[What is expected]: Go over the listing below line by line, and return each one holding the string "average".

------------------------------------------------

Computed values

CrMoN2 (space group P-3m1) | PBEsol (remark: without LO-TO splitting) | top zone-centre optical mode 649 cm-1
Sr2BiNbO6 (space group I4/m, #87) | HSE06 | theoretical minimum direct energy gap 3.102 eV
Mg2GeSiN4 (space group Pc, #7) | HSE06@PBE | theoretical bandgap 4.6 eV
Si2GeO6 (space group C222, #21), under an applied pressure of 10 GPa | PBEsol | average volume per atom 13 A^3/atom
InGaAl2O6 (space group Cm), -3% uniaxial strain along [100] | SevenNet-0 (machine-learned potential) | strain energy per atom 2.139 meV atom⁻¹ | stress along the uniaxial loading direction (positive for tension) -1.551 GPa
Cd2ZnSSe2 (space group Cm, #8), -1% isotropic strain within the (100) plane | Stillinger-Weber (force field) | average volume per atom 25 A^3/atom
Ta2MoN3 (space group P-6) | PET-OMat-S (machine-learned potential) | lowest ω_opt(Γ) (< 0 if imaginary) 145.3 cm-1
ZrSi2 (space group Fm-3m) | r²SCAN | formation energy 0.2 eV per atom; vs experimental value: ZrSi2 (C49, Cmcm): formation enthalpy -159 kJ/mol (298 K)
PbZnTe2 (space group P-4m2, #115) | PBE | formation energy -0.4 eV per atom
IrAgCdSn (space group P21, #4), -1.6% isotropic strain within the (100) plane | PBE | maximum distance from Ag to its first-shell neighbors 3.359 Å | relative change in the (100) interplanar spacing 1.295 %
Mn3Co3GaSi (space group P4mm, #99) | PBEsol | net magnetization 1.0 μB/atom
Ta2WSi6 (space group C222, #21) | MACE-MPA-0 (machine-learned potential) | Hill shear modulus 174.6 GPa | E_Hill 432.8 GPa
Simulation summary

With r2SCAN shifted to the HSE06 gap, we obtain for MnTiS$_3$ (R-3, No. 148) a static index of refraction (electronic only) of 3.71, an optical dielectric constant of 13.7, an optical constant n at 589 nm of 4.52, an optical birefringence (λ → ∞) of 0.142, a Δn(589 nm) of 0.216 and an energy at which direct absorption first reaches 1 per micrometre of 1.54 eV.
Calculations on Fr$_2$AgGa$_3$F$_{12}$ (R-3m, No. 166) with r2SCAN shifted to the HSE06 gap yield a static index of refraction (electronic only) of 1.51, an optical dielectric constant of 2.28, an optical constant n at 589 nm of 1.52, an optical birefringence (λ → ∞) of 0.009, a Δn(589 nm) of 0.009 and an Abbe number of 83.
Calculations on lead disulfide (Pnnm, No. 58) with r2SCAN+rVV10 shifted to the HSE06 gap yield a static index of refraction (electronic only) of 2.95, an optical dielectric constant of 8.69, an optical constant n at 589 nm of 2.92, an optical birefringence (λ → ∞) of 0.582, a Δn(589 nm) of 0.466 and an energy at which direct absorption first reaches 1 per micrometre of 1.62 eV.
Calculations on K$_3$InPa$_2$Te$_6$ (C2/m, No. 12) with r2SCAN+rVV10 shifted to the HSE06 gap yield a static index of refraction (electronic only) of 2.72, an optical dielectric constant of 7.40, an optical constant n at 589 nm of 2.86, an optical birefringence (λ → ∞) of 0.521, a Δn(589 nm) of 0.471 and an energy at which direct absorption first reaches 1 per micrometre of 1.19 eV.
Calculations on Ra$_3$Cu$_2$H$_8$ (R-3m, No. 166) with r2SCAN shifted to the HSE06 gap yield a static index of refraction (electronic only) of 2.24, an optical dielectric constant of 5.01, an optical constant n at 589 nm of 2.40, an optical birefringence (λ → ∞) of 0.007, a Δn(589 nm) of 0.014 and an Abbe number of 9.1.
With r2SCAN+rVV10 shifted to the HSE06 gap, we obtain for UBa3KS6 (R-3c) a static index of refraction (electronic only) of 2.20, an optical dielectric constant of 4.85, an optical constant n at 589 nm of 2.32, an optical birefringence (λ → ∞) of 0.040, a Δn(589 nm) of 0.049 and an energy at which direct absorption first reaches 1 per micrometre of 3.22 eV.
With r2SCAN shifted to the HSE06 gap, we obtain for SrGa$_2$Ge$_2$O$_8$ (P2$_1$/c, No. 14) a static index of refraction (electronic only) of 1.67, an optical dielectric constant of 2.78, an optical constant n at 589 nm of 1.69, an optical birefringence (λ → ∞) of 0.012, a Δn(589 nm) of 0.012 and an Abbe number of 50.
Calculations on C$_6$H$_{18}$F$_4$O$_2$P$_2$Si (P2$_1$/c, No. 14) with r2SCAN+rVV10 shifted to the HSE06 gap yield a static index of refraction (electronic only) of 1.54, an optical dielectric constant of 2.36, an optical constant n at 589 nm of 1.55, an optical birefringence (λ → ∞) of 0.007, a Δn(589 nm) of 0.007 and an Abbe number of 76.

------------------------------------------------

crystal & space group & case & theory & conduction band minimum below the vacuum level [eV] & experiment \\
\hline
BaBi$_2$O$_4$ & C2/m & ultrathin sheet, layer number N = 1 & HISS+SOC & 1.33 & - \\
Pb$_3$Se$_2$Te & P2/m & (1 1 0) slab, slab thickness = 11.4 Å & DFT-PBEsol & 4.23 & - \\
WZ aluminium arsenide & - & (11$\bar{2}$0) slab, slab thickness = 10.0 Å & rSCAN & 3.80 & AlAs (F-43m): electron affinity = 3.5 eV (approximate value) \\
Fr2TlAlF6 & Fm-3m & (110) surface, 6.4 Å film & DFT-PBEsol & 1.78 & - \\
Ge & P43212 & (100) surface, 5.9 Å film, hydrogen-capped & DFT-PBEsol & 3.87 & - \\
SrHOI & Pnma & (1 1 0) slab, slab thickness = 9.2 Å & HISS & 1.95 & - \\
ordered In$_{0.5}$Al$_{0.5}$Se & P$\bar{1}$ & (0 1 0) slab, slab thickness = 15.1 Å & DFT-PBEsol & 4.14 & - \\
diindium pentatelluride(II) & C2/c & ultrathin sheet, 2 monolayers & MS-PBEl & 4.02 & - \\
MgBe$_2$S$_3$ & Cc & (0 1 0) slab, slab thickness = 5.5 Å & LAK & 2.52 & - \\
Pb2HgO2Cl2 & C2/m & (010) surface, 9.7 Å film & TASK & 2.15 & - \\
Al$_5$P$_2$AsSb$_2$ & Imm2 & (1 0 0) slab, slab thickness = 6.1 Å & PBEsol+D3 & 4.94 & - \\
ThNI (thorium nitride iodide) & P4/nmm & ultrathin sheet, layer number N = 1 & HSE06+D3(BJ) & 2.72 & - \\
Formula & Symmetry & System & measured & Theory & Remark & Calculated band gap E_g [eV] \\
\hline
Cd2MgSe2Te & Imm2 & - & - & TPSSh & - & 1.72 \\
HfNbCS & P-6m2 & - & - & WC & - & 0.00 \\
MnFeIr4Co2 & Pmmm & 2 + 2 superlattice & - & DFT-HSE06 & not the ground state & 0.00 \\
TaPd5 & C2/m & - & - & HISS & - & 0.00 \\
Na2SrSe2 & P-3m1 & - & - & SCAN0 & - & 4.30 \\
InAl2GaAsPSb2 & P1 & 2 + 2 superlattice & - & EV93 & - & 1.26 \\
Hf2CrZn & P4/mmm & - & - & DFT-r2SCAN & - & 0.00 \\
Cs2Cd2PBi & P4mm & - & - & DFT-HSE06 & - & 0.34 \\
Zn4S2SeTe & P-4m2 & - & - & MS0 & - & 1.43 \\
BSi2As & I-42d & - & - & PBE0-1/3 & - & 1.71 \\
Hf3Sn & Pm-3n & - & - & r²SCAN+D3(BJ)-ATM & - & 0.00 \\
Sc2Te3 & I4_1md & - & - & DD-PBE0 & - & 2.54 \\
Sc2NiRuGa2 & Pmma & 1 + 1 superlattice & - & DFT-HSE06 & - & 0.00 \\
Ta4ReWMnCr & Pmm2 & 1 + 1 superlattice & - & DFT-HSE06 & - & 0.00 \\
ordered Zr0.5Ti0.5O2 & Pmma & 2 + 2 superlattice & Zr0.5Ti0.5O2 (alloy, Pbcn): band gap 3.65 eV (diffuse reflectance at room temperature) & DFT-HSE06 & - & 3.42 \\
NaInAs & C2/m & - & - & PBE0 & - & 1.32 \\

------------------------------------------------

[Solution below]:
Si2GeO6 (space group C222, #21), under an applied pressure of 10 GPa | PBEsol | average volume per atom 13 A^3/atom
Cd2ZnSSe2 (space group Cm, #8), -1% isotropic strain within the (100) plane | Stillinger-Weber (force field) | average volume per atom 25 A^3/atom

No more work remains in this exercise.